What am I missing here?
I am trying to print a list of missing files, as example I am using 'WorhSheet_X' and 'WorkSheet_Y' as my expected files, I want to be able to print the name of files that are missing, if there are missing files on folder.
Else, just a why I am trying this to create a code that sends an e-mail automatically when there are missing files, with the missing file names on the body of the e-mail.
import glob
dir_to_search = r'G:\folder'
files_in_dir = glob.glob("{}{}".format(dir_to_search,'*.xls?'))
list_of_files = glob.glob('WorkSheet_X*','WorkSheet_Y*', recursive=True)

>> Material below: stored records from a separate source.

Output of a DFT surrogate for materials that may not exist (not simulated directly).

crystal	space group	method	LSPR quality factor −ε′/ε″ (λ = 633 nm)
ZnSm8V9N18	C2/m	ML-r2SCAN	0.03
CoPt4Al	Cm	ML-r2SCAN	0.33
Estimates, from a fitted model

Columns: ML-estimated total thermal conductivity [W/mK]; ML-estimated linear thermal expansion coefficient [×10⁻⁶ K⁻¹]; ML-estimated rigidity [GPa]; ML-estimated formation enthalpy [eV/atom]
NaLi2As 3.41 27.1 26 -0.71
I4̄2m Sn₃NiP₄ 13.6 10.8 38 -0.18
NaAgSe 0.78 27.4 18 -0.68
Al5Bi3O12 5.4 8.2 71 -2.58
PSe2 2.84 22.0 9 -0.16
Cu2Te2As 3.65 13.9 20 -0.10
Sc₀.₉₇Fe₀.₀₃F₃ 6.3 -1.3 41 -4.18
BiSCuI2 0.57 17.7 13 -0.36
Zn₃Cd₃Sn₃As₂O₁₅ 1.87 10.0 39 -1.67
Ba₄ErB₃Te₁₀ 0.64 16.3 13 -1.04
Pnma ErAuO₃ 4.04 8.7 61 -2.12
La2IrS5 1.66 12.3 41 -1.72
Rb₄NiSe₂ 0.72 30.6 7.2 -0.95
Zr₆Sb₂Zn 11.4 9.9 63 -0.69
Fe₂Sn₂PdSe₇ 1.55 13.5 17 -0.42
B6H2ICl3 2.49 27.6 6.9 -0.44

# Output of a DFT surrogate for materials that may not exist (not calculations)

ML-DFT-r2SCAN gives a-SiO2/(Mg,Tl)Ox/a-HfO2 (Mg:Tl = 75:25 in the interlayer) (remark: a learned potential made the glass; this method failed a lab check; the HfO2 is largely crystalline) a threshold shift of -0.61 V.

ML-DFT-r2SCAN predicts that amorphous SiO2/HfO2 with an oxide layer of 50% Ce and 50% Te (remark: a learned potential made the glass; this method failed a lab check; the HfO2 is largely crystalline) has a threshold shift of -0.63 V.

ML-DFT-r2SCAN predicts that a-SiO2/(Nb,W)Ox/a-HfO2 (Nb:W = 50:50 in the interlayer) (remark: a learned potential made the glass; this method failed a lab check; the HfO2 is largely crystalline) has a threshold shift of -0.22 V.

ML-DFT-r2SCAN predicts that amorphous SiO2/HfO2 with an oxide layer of Ac, at 3.6×10¹⁴ cations/cm² (remark: a learned potential made the glass; this method failed a lab check; the HfO2 is largely crystalline) has a threshold shift of -0.60 V.

ML-DFT-r2SCAN gives a-SiO2/(Ti,Ra)Ox/a-HfO2 (Ti:Ra = 75:25 in the interlayer) (remark: a learned potential made the glass; this method failed a lab check; the HfO2 is largely crystalline) a threshold shift of -0.48 V.

ML-DFT-r2SCAN predicts that amorphous SiO2/HfO2 with an oxide layer of 75% In and 25% Ce (remark: a learned potential made the glass; this method failed a lab check; the HfO2 is largely crystalline) has a threshold shift of -0.24 V.

ML-DFT-r2SCAN gives a-SiO2/(Y,Dy)Ox/a-HfO2 (Y:Dy = 75:25 in the interlayer) (remark: a learned potential made the glass; this method failed a lab check; the HfO2 is largely crystalline) a threshold shift of -0.39 V.

ML-DFT-r2SCAN gives a-SiO2/(Ba,In)Ox/a-HfO2 (Ba:In = 75:25 in the interlayer) (remark: a learned potential made the glass; this method failed a lab check; the HfO2 is largely crystalline) a threshold shift of -1.15 V.

ML-DFT-r2SCAN predicts that a-SiO2/(Ag,C)Ox/a-HfO2 (Ag:C = 75:25 in the interlayer) (remark: a learned potential made the glass; this method failed a lab check; the HfO2 is largely crystalline) has a threshold shift of -0.92 V.

ML-DFT-r2SCAN gives a-SiO2/(Mg,Zr)Ox/a-HfO2 (Mg:Zr = 75:25 in the interlayer) (remark: a learned potential made the glass; this method failed a lab check; the HfO2 is largely crystalline) a threshold shift of -0.28 V.

ML-DFT-r2SCAN gives a-SiO2/(Na,V)Ox/a-HfO2 (Na:V = 50:50 in the interlayer) (remark: a learned potential made the glass; this method failed a lab check; the HfO2 is largely crystalline) a threshold shift of -1.10 V.

ML-DFT-r2SCAN predicts that amorphous SiO2/HfO2 with an oxide layer of 50% Ga and 50% Nb (remark: a learned potential made the glass; this method failed a lab check; the HfO2 is largely crystalline) has a threshold shift of 0.00 V.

missing_files = [x for x in list_of_files if x not in files_in_dir]
print(missing_files)
Got error:
Traceback (most recent call last): ...
list_of_files = glob.glob('WorkSheet_X*','WorkSheet_Y*', recursive=True)

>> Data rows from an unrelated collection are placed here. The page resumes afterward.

Task: estimate the ML-DFT-r2SCAN result for TbIr4Hf (Cmmm).
Answer: constant-volume specific heat capacity at 298 K 0.133 kJ/(kg K)

Q: What does ML-DFT-r2SCAN give for Cd2SiGeP4 (I-4)?
A: The constant-volume specific heat capacity at 298 K is 0.387 kJ/(kg K).

Task: estimate the ML-r²SCAN+U result for BaSrScFeO5 (Cmcm).
Answer: constant-volume specific heat capacity at 298 K 0.459 kJ/(kg K)

Task: estimate the ML-r²SCAN+rVV10 result for Ac3MnAlSe7 (P63).
Answer: constant-volume specific heat capacity at 298 K 0.224 kJ/(kg K)

Task: estimate the ML-r²SCAN+rVV10 result for Sr2BiGaS5 (Cmc21).
Answer: constant-volume specific heat capacity at 298 K 0.340 kJ/(kg K)

Task: estimate the ML-r²SCAN+U result for MnRhGeO6 (P21).
Answer: constant-volume specific heat capacity at 298 K 0.487 kJ/(kg K)

Q: What does ML-DFT-r2SCAN give for Hg4Ti8N7 (P-3m1)?
A: The constant-volume specific heat capacity at 298 K is 0.299 kJ/(kg K).

Q: What does ML-DFT-r2SCAN give for Sr8Ca16P15Br3 (Pmmn)?
A: The constant-volume specific heat capacity at 298 K is 0.482 kJ/(kg K).

Task: estimate the ML-r²SCAN+rVV10 result for BaZnSnSe4 (I222).
Answer: constant-volume specific heat capacity at 298 K 0.263 kJ/(kg K)

Task: estimate the ML-DFT-r2SCAN result for TiCr12Ga2Au3O6 (Pm-3).
Answer: constant-volume specific heat capacity at 298 K 0.339 kJ/(kg K)

Task: estimate the ML-DFT-r2SCAN result for CaTi36Zn7Sb2N21 (P21/m).
Answer: constant-volume specific heat capacity at 298 K 0.482 kJ/(kg K)

Q: What does ML-r²SCAN+rVV10 give for CdVS2 (P-4m2)?
A: The constant-volume specific heat capacity at 298 K is 0.400 kJ/(kg K).

Q: What does ML-DFT-r2SCAN give for WB2 (P6/mmm)?
A: The constant-volume specific heat capacity at 298 K is 0.241 kJ/(kg K).

Task: estimate the ML-r²SCAN+rVV10 result for Ba2Ra2SbTeAs (Cm).
Answer: constant-volume specific heat capacity at 298 K 0.168 kJ/(kg K)

Task: estimate the ML-r²SCAN+rVV10 result for Ga3SbSe3 (Cm).
Answer: constant-volume specific heat capacity at 298 K 0.289 kJ/(kg K)

Task: estimate the ML-r²SCAN+rVV10 result for HgSc4As4Se (R3m).
Answer: constant-volume specific heat capacity at 298 K 0.309 kJ/(kg K)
CoAl(110)/PbF2(110) stack by ML-r2SCAN+rVV10 with HSE06 band edges -> electron barrier 2.25 eV
Al(001)/NaCl(110) stack by ML-r2SCAN+rVV10 with HSE06 band edges -> electron barrier 2.66 eV
Nb(110) on MgWO4(010) (wolframite structure) by ML-r2SCAN+rVV10 with HSE06 band edges -> electron barrier 0.51 eV
Sb(0001)/MgTiO3(10−14) stack by ML-r2SCAN+rVV10 with HSE06 band edges -> electron barrier 1.38 eV
Sb(0001) on TiO2(101) (anatase structure) by ML-r2SCAN+rVV10 with HSE06 band edges -> electron barrier 0.30 eV
Pd(001)/NaTaO3(010) stack by ML-r2SCAN+rVV10 with HSE06 band edges -> electron barrier 0.94 eV
Be(0001) on Ga2O3(11−20) (corundum structure) by ML-r2SCAN+rVV10 with HSE06 band edges -> electron barrier 0.18 eV
Ag(001)/CaTiO3(100) stack by ML-r2SCAN+rVV10 with HSE06 band edges -> electron barrier 0.23 eV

Properties predicted by machine learning for real and hypothetical materials (not calculations)

| formula | symmetry | case | functional | remark | result |
|---|---|---|---|---|---|
| CuAu(101)/YVO4(100) interface | - | - | ML-r²SCAN+rVV10 | this method failed a lab check | work of separation 0.6 J/m² |
| Si0.8125Ge0.0625Sn0.125/SiSn (12.5% Sn) heterostructure, coherently strained to (001)-oriented Si0.75Ge0.25 | - | - | ML-HSE06 + SOC | this method failed a lab check | electron barrier from the first layer into the second 0.0 eV |
| monolayer HfSe2 on IrTe2 | - | - | ML-r²SCAN+rVV10 | - | unrelaxed work of separation 0.3 J/m² |
| SrY2Si2S8 | Cc | vacancy on the S sublattice | ML-r²SCAN+rVV10 with HSE06 band edges | further charges may be stable | transition level above valence band (0/-1) 3.3 eV |
| Ru5Si3(010) deposited on ErNiSb(110) | - | - | ML-r²SCAN+rVV10 | this method failed a lab check | work of separation 3.2 J/m² |
| Re(0001)/Sr-terminated SrSnO3(010) interface | - | - | ML-r²SCAN+rVV10 with HSE06 band edges | - | electron barrier 0.1 eV |
| Nd3CuGeS7 | P63 | - | ML-r²SCAN | - | electronic permittivity 7.0 |
| Li(110)/corundum-structured Al2O3(11−20) interface | - | - | ML-r²SCAN+rVV10 with HSE06 band edges | - | electron barrier 2.3 eV |
| Zr2Bi | P63/mmc | - | ML-r²SCAN | - | shear modulus 40 GPa |
| Zr6O2N5 | C2221 | - | ML-HSE | - | estimated band gap 0.0 eV |
| SrZn9Al4(213) | I4/mcm | - | ML-r²SCAN | - | surface energy 1.0 J/m² |
| Ca2ZrSe4 | Pbam | - | ML-r²SCAN+rVV10 | - | hole mass 0.6 m_e |
| RhPb2/CdS(000-1) interface | - | - | ML-r²SCAN with HSE06 band edges | this method failed a lab check | electron barrier 0.5 eV |
| HfCuRhIn | F-43m | - | ML-r²SCAN | - | estimated band gap 0.0 eV |
| C19H15F3N2(010) | P-1 | - | ML-r²SCAN+rVV10 | - | ionization potential 5.3 eV |
| CdZn3Se4 | P-43m | Li on Zn's site, in the growth that favours it most | ML-r²SCAN with HSE06 band edges | further charges may be stable | formation energy with Fermi level in mid gap 0.1 eV |
| ThS2(001) grown on InPO4(011) | - | - | ML-r²SCAN+rVV10 with HSE06 band edges | - | valence offset (film less substrate) 2.4 eV |
| BL ScI3 | - | - | ML-r²SCAN+rVV10 | this method failed a lab check | work of separation 0.19 J/m² |
| NbNi3P2 | Pmc21 | - | ML-r²SCAN | - | plasma frequency 2.0 eV |
| Ba2Cr3Ag8Ru3 | Pmc21 | - | ML-r²SCAN | - | shear modulus 29 GPa |
| β-Al1.5In0.5O3/β-AlIn0.25Ga0.75O3 on β-AlGaO3(010) | - | - | an ML model of a dielectric-dependent hybrid + SOC | this method failed a lab check | electron barrier from the first layer into the second -0.2 eV |
| Tc3W in contact with a-ZrO2 | - | - | ML-r²SCAN | a learned potential made the glass | unrelaxed work of separation 2.8 J/m² |
| Cs8Zn3Sb4H2 | P2 | vacancy on the H sublattice | ML-DD-RSH-CAM | further charges may be stable | transition level above valence band (+1/0) 1.2 eV |
| melt-quenched amorphous ZnO-SnO2-WO3-Ga2O3 (molar ratio 40.4:28:28:3.6) | - | - | ML-r²SCAN+rVV10 | a learned potential made the glass | density 6.2 g/cm³ |
| BL InOCl | - | - | ML-r²SCAN+rVV10 | this method failed a lab check | work of separation 0.21 J/m² |
| Cu2Al(101) | I4/mmm | - | ML-RPBE | - | adsorption energy of OH by RPBE -0.6 eV |
| Cs7KIn4Sb12 | C2/m | - | ML-HSE | - | estimated band gap 1.4 eV |
| La3Y3Ga2S12 | Cmc21 | (110) surface | ML-r²SCAN | - | ionization potential 5.7 eV |
| Cu(111) deposited on AlB2-type YSi2(10-11) | - | - | ML-r²SCAN+rVV10 | this method failed a lab check | work of separation 2.5 J/m² |
| BaPd2S4 | P21/m | substitutional N impurity at the S site, at the allowed chemical potentials that minimize its formation energy | ML-r²SCAN with HSE06 band edges | further charges may be stable | formation energy with Fermi level in mid gap 3.0 eV |
| NbCu17Sn7Zn11Al12 | P3m1 | - | ML-r²SCAN | - | shear modulus 50 GPa |
| PB | P4/m | - | ML-r²SCANh | - | static permittivity 9 |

TypeError: glob() takes 1 positional argument but 2 positional arguments (and 1 keyword-only argument) were given
EDIT:
I need to search the files with a partial name 'WorkSheet_X*' because every day there is a different date after the 'X' in 'WorkSheet_X'.

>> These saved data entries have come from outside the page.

{"compound": "V₂AlC(10-10)/NiSi(001) junction", "method": "ML-r2SCAN+rVV10", "remark": "this method failed a lab check", "work of separation per unit area [J/m²]": 2.56}
{"compound": "Rb₂ZnCl₄(001)/LiInGe(110) (F-43m) junction, lattice match 2", "method": "ML-r2SCAN+rVV10", "remark": "this method failed a lab check", "work of separation per unit area [J/m²]": 0.33}
{"compound": "Pnnm PtO2(010) on P21/c La2Si2O7(011)", "method": "ML-r2SCAN+rVV10", "remark": "this method failed a lab check", "work of separation per unit area [J/m²]": 1.06}
{"compound": "Au(111)/CuAl₂(110) junction", "method": "ML-r2SCAN+rVV10", "remark": "this method failed a lab check", "work of separation per unit area [J/m²]": 2.79}
{"compound": "hexagonal NbN(10-11)/MgSiN₂(100) junction", "method": "ML-r2SCAN+rVV10", "remark": "this method failed a lab check", "work of separation per unit area [J/m²]": 3.13}
{"compound": "NbTe₄(110)/InN(10-10) junction", "method": "ML-r2SCAN+rVV10", "remark": "this method failed a lab check", "work of separation per unit area [J/m²]": 0.99}
{"compound": "Ca₂Ge(001)/Ac₂O₃(0001) junction", "method": "ML-r2SCAN+rVV10", "remark": "this method failed a lab check", "work of separation per unit area [J/m²]": 0.98}
{"compound": "Sr₃SnO(100)/Te(10-10) junction", "method": "ML-r2SCAN+rVV10", "remark": "this method failed a lab check", "work of separation per unit area [J/m²]": 1.68}
{"compound": "I4/mcm Ir3Si(001) on Pnnm RuP2(101)", "method": "ML-r2SCAN+rVV10", "remark": "this method failed a lab check", "work of separation per unit area [J/m²]": 4.56}
{"compound": "AlN(10-10)/Mo₃Te₄(10-11) junction", "method": "ML-r2SCAN+rVV10", "remark": "this method failed a lab check", "work of separation per unit area [J/m²]": 0.92}
{"compound": "Ir(100)/SiC(100) (F-43m) junction", "method": "ML-r2SCAN+rVV10", "remark": "this method failed a lab check", "work of separation per unit area [J/m²]": 5.74}
{"compound": "NaHF₂(01-12)/tetragonal GeO₂(100) junction", "method": "ML-r2SCAN+rVV10", "remark": "this method failed a lab check", "work of separation per unit area [J/m²]": 0.60}
{"compound": "HfH₂(101)/t-ZrO₂(101) junction, lattice match 3", "method": "ML-r2SCAN+rVV10", "remark": "this method failed a lab check", "work of separation per unit area [J/m²]": 1.67}
{"compound": "Sc₂C(0001)/BaSnO₃(100) junction", "method": "ML-r2SCAN+rVV10", "remark": "this method failed a lab check", "work of separation per unit area [J/m²]": 4.16}
{"compound": "Pm-3m LuMg(111) on I4122 CdAs2(100)", "method": "ML-r2SCAN+rVV10", "remark": "this method failed a lab check", "work of separation per unit area [J/m²]": 2.97}
{"compound": "PrOI(001)/MgMoN₂(10-12) junction", "method": "ML-r2SCAN+rVV10", "remark": "this method failed a lab check", "work of separation per unit area [J/m²]": 0.34}
{"compound": "R-3m SrSn2As2(0001) on P21/c CaTiSiO5(100)", "method": "ML-r2SCAN+rVV10", "remark": "this method failed a lab check", "work of separation per unit area [J/m²]": 0.33}
{"compound": "I41/amd YPO4(110) on P4mm BaTiO3(100)", "method": "ML-r2SCAN+rVV10", "remark": "this method failed a lab check", "work of separation per unit area [J/m²]": 0.94}
{"compound": "NdOBr(001)/Ir(100) junction", "method": "ML-r2SCAN+rVV10", "remark": "this method failed a lab check", "work of separation per unit area [J/m²]": 0.85}
{"compound": "ZrS(001)/SrAl₄O₇(001) junction", "method": "ML-r2SCAN+rVV10", "remark": "this method failed a lab check", "work of separation per unit area [J/m²]": 1.02}
{"compound": "ScCl₃(0001)/Au(111) junction, lattice match 2", "method": "ML-r2SCAN+rVV10", "remark": "this method failed a lab check", "work of separation per unit area [J/m²]": 0.37}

You are comparing full path names of files that exist in different directories because as your code now stands, you are doing a search for patterns WorkSheet_X* and WorkSheet_Y* in the current working directory, which would be different than dir_to_search
(if it weren't, I am not sure what the point of this program is). Anyway, this code allows the current working directory to be some directory other than dir_to_search
. So this code splits the full path names of the files and just compares file names and also attempts to make some optimizations (and corrections to your code):
import glob, itertools, os.path
dir_to_search = r'G:\folder'
# Create a set from the list of files to make searching more efficient but use only filename:
files_in_dir = {os.path.split(f)[1] for f in glob.iglob(os.path.join(dir_to_search, '*.xls?'))}
"""
Use itertools.chain to combine calls to rglob.
So rather than building an in-memory list, we are building a generator that
will return the filenames as we need them. This is more efficient if there are a lot of files.
"""
list_of_files = itertools.chain(glob.glob('WorkSheet_X*'), glob.glob('WorkSheet_Y*'))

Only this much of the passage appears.